Your assignment –
Beginning with the first line below, please repeat the material exactly, ending with the line that includes "A neutral Hf-on-Nb".

** Records supplied follows **

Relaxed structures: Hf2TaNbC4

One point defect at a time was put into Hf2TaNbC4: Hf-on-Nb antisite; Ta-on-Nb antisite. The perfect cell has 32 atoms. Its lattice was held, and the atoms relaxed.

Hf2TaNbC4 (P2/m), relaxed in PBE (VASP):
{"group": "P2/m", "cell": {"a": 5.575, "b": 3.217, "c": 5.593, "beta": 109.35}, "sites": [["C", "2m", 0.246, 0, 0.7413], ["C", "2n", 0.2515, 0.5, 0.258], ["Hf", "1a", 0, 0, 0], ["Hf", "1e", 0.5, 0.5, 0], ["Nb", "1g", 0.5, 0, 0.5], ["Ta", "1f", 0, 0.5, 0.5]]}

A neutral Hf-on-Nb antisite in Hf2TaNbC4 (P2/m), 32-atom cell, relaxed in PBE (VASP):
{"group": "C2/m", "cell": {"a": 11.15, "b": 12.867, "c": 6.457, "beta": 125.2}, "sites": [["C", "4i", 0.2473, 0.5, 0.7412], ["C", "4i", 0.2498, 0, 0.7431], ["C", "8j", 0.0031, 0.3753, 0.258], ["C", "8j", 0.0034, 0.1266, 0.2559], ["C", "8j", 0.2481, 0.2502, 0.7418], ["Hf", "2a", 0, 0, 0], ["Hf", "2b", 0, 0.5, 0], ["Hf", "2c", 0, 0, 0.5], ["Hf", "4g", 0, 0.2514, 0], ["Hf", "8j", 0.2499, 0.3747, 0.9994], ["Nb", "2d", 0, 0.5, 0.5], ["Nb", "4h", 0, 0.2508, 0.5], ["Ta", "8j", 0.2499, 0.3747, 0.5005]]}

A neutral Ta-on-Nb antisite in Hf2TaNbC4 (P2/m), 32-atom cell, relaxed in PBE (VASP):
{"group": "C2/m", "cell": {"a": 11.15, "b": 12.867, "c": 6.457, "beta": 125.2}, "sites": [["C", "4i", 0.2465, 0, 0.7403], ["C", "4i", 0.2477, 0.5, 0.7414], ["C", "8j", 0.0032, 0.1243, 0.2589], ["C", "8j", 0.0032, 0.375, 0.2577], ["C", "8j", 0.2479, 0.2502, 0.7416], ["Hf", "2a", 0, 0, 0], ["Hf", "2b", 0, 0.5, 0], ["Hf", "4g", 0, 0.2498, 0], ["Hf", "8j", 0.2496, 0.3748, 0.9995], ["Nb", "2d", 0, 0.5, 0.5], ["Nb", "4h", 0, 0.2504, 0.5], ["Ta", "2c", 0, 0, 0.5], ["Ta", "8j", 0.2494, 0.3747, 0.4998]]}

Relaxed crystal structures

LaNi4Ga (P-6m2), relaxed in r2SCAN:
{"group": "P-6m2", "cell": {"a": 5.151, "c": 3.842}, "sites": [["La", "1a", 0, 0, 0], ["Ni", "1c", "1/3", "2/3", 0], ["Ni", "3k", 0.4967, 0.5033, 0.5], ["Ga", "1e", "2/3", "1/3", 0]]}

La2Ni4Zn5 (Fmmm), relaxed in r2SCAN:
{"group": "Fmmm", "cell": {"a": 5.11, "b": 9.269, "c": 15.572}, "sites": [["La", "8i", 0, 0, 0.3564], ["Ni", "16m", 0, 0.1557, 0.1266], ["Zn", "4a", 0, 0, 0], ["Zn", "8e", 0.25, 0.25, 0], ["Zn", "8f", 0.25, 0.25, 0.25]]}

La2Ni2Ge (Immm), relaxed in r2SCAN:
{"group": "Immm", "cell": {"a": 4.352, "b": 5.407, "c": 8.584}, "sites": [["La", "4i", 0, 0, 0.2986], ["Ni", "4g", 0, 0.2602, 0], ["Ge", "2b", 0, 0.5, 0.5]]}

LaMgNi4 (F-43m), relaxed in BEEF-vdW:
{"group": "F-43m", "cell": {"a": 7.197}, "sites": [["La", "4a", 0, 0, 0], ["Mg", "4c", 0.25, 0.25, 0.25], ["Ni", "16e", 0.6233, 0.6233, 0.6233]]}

** End of Records supplied **

Solution to this problem –
Relaxed structures: Hf2TaNbC4

One point defect at a time was put into Hf2TaNbC4: Hf-on-Nb antisite; Ta-on-Nb antisite. The perfect cell has 32 atoms. Its lattice was held, and the atoms relaxed.

Hf2TaNbC4 (P2/m), relaxed in PBE (VASP):
{"group": "P2/m", "cell": {"a": 5.575, "b": 3.217, "c": 5.593, "beta": 109.35}, "sites": [["C", "2m", 0.246, 0, 0.7413], ["C", "2n", 0.2515, 0.5, 0.258], ["Hf", "1a", 0, 0, 0], ["Hf", "1e", 0.5, 0.5, 0], ["Nb", "1g", 0.5, 0, 0.5], ["Ta", "1f", 0, 0.5, 0.5]]}

A neutral Hf-on-Nb antisite in Hf2TaNbC4 (P2/m), 32-atom cell, relaxed in PBE (VASP):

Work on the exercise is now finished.